Recently I came across a passage by the writer Wendell Berry in which he poses the question of why anyone would want to farm and his answer is:

“Love. They must do it for love.” Farmers farm for the love of farming. They love to watch and nurture the growth of plants. They love to live in the presence of animals. They love to work outdoors. They love the weather, maybe even when it is making them miserable. They love to live where they work and to work where they live. If the scale of their farming is small enough, they like to work in the company of their children and with the help of their children. They love the measure of independence that farm life can still provide. I have an idea that a lot of farmers have gone to a lot of trouble merely to be self-employed to live at least a part of their lives without a boss.”

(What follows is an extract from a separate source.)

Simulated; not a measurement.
{"material": "amorphous As₄₇Ge₉Te₄₄", "nominal_atomic_percent": {"As": 47.0, "Ge": 9.0, "Te": 44.0}, "how_its_cells_were_made": "A learned potential (a NEP) cooled 6 melts of about 100 atoms (starting temperature 1200 K) at 0.7 K/ps, under 0.3 GPa, and another, PET-MAD, annealed them. VASP, in r²SCAN+rVV10 without spin, then relaxed each glass's atoms and volume at 0 K. The melts were cooled under a load, which was chosen to bring six trial glasses near their measured densities. So fast a quench leaves more disorder than a real glass has, and the composition may really crystallise or unmix.", "cell": "Number 5 of 6. One cell's values scatter about the glass's.", "atoms_in_the_cell": {"As": 46, "Ge": 9, "Te": 43}, "structure": {"method": "A learned potential's quench, last relaxed in r²SCAN+rVV10 by our DFT code.", "cubic_cell_side_angstrom": 14.475, "positions_angstrom": {"As": [[10.49, 11.94, 3.01], [3.57, 8.86, 7.92], [5.53, 4.02, 11.14], [4.6, 5.15, 0.27], [5.13, 7.63, 9.37], [3.39, 0.12, 8.46], [11.21, 4.31, 10.6], [10.82, 14.35, 5.65], [9.12, 12.51, 5.07], [4.61, 2.69, 0.08], [10.7, 10.99, 9.34], [7.7, 3.45, 12.13], [4.06, 10.97, 9.28], [5.48, 6.03, 12.59], [10.34, 14.44, 12.84], [4.57, 6.04, 3.77], [1.66, 8.03, 9.24], [12.65, 8.59, 4.68], [9.2, 6.83, 13.14], [7.19, 8.51, 8.31], [9.35, 3.6, 7.45], [1.45, 11.73, 7.55], [1.52, 8.98, 3.55], [13.79, 14.45, 2.62], [4.03, 2.81, 5.28], [1.89, 3.44, 12.37], [2.6, 4.77, 4.61], [7.41, 7.83, 1.91], [11.09, 3.33, 12.92], [4.73, 6.52, 6.19], [6.94, 7.57, 6.0], [3.15, 6.39, 11.8], [2.28, 5.37, 13.91], [8.51, 13.83, 11.25], [8.3, 1.69, 10.41], [1.1, 13.74, 9.01], [2.06, 11.85, 3.76], [11.25, 7.44, 2.94], [7.83, 4.7, 3.71], [4.07, 2.32, 12.21], [5.12, 9.53, 11.02], [0.19, 7.13, 4.61], [12.04, 0.17, 11.05], [14.32, 5.98, 2.39], [14.26, 11.98, 2.66], [10.48, 2.3, 9.27]], "Ge": [[13.13, 2.02, 12.25], [9.74, 7.96, 11.03], [11.39, 14.26, 3.22], [9.75, 3.15, 3.73], [3.94, 8.44, 3.55], [2.5, 2.03, 7.18], [2.97, 11.61, 1.49], [0.28, 0.11, 4.87], [11.61, 7.19, 13.65]], "Te": [[13.81, 3.8, 10.42], [4.69, 13.48, 11.19], [10.19, 1.57, 1.73], [12.35, 8.07, 11.25], [13.23, 12.36, 11.28], [6.62, 1.26, 8.57], [1.71, 13.08, 11.44], [11.38, 7.61, 6.79], [0.74, 11.63, 0.18], [5.65, 4.19, 6.92], [6.31, 2.66, 3.4], [13.87, 12.36, 6.0], [0.64, 1.79, 13.98], [1.38, 3.79, 2.49], [4.48, 9.46, 1.16], [8.66, 12.43, 1.24], [5.57, 12.02, 13.34], [12.72, 4.91, 14.25], [1.54, 7.67, 1.25], [2.73, 9.0, 12.04], [8.7, 6.47, 9.14], [11.86, 4.33, 7.03], [8.83, 1.58, 5.7], [14.39, 9.85, 8.55], [9.6, 13.31, 8.86], [10.07, 10.11, 6.85], [7.1, 2.02, 14.27], [12.22, 8.93, 1.01], [6.3, 11.72, 8.14], [12.19, 3.72, 4.31], [11.02, 12.17, 13.93], [8.26, 9.01, 14.18], [8.23, 5.43, 1.21], [9.13, 8.83, 3.66], [5.81, 9.71, 4.94], [14.45, 2.06, 6.53], [4.55, 13.6, 0.93], [8.68, 10.31, 10.93], [1.14, 5.81, 7.4], [2.64, 4.03, 8.88], [2.76, 14.46, 4.0], [4.78, 13.39, 6.4], [7.03, 13.34, 3.76]]}}, "density": {"method": "The volume that VASP's r²SCAN+rVV10 gave after the learned potential's quench.", "known_error": "It was about 4% under the measured density in 32 chalcogenide glasses and films.", "g_per_cm3": 5.25}, "thermal_conductivity": {"method": "Calculated by the harmonic theory of Allen and Feldman, in r²SCAN+rVV10 without spin, by our plane-wave PAW DFT code. That relaxed the cell's atoms again at its volume, to 0.003 eV/Å, and found its force constants by perturbation theory, at 300 eV and Γ. They were interpolated to 4×4×4 wavevectors. The long-ranged forces of the Born charges are left out in this cell, where the filled and empty levels at that k-point, which may be a defect's, lie within 0.5 eV, and the levels there are smeared by 0.05 eV. A mode's diffusivity sums its couplings to the others by the heat flux, and we gave that sum's delta function a Gaussian's standard deviation of 0.34 meV, which is four spacings of the lower half of the modes. The modes have Bose–Einstein statistics, and the structure is frozen at every temperature. Anharmonicity, the long free paths of sound waves, any electrons' heat and a film's interfaces are left out.", "known_error": "It usually reads low, and it failed its check on changes. For about 35 chalcogenide glasses and films at room temperature, it gave a median of about 0.75 of the measured value, and 0.6 to 1.15 for eight in ten. Most bulk selenides read about 0.7, as did Ge₂Sb₂Te₅, the best-measured film, while one laboratory's films and two Te-rich glasses mostly read high. It followed the changes among bulk Ge–Ga–Se glasses, but among like tellurides it did worse than assuming none. Other temperatures are unchecked, and many such glasses soften or crystallise below 600 K.", "at_300_k_w_per_m_k": 0.145, "along_x_y_and_z_at_300_k_w_per_m_k": [0.134, 0.155, 0.146], "by_temperature_w_per_m_k": {"100 K": 0.135, "150 K": 0.141, "200 K": 0.143, "250 K": 0.144, "300 K": 0.145, "400 K": 0.146, "500 K": 0.146, "600 K": 0.146}}, "run_times": ["r²SCAN+rVV10 relaxation, perturbation theory and Allen–Feldman sums in our DFT code (98 atoms): 963 s on 16 vCPUs (AMD EPYC)."]}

Day in and day out farming will drive you crazy; it will break your heart and repair it again over and over.  You can spend a week planting tomatoes that don’t end up producing a good crop, or go out and weed a section of carrots only to discover that a groundhog came and ate it all in the night. Then there are times when you go to check a bed of carrots to find large fat and long roots below the surface, when a few rows of sweet potato digging leads to a few thousand pounds.  Some days you just glide through your work, and most of the time you can look back and see what you accomplished.

I don’t know how many of you know the timeline of this season but I am going to share a bit of it with you.  This winter after a few years of leasing land we purchased our farm here in Pittsville.  We still had a CSA in Vermont which ran through April (we begin seeding things in our greenhouse in February). So as soon as possible Kevin and I took down our greenhouse, loaded it on a trailer and Kevin headed to Maryland leaving me to keep up with the winter CSA and wait for the ground to thaw so I could clean up the fields while he got to work taking a house and farm that had been sitting doing nothing and turning it into something again, bringing it back to life.  And in the first week of April I made the final CSA delivery and then with an incredible amount of help from friends and family we moved the rest of the farm in a weekend.


We started right up and by mid April there were pigs, chickens and vegetables in the fields and with much anxiety we had some produce ready by the first of June.  We have spent this season learning and growing a lot.  The new and warmer climate of Maryland has offered up challenges and advantages.  Mid-summer pest pressure was higher than we have ever seen, we also had a melon crop like never before (there is only one variety of watermelon that will ripen in the short New England summer).  And now the long fall has led to all kinds of greens and lettuces’ continuing to grow and really thrive as the air has turned chillier and the bugs have slowed down.  In many ways I feel as if I have been here forever and yet it has been less than 10 months.

It has been a whirlwind season and as we come to the end of the summer season we are excited to take lessons we have learned and look towards making the farm better and better with each year.  This coming season the buildings will be built and the equipment is already here before we need to use it.  We could not have gotten to the point we are without all of our amazing members, those from the past three years up north as well as all of you who have joined us in our first season of growing.  We hope to continue to be your farmers for years to come. We feel so lucky to be able to do what we love and grow your food for you.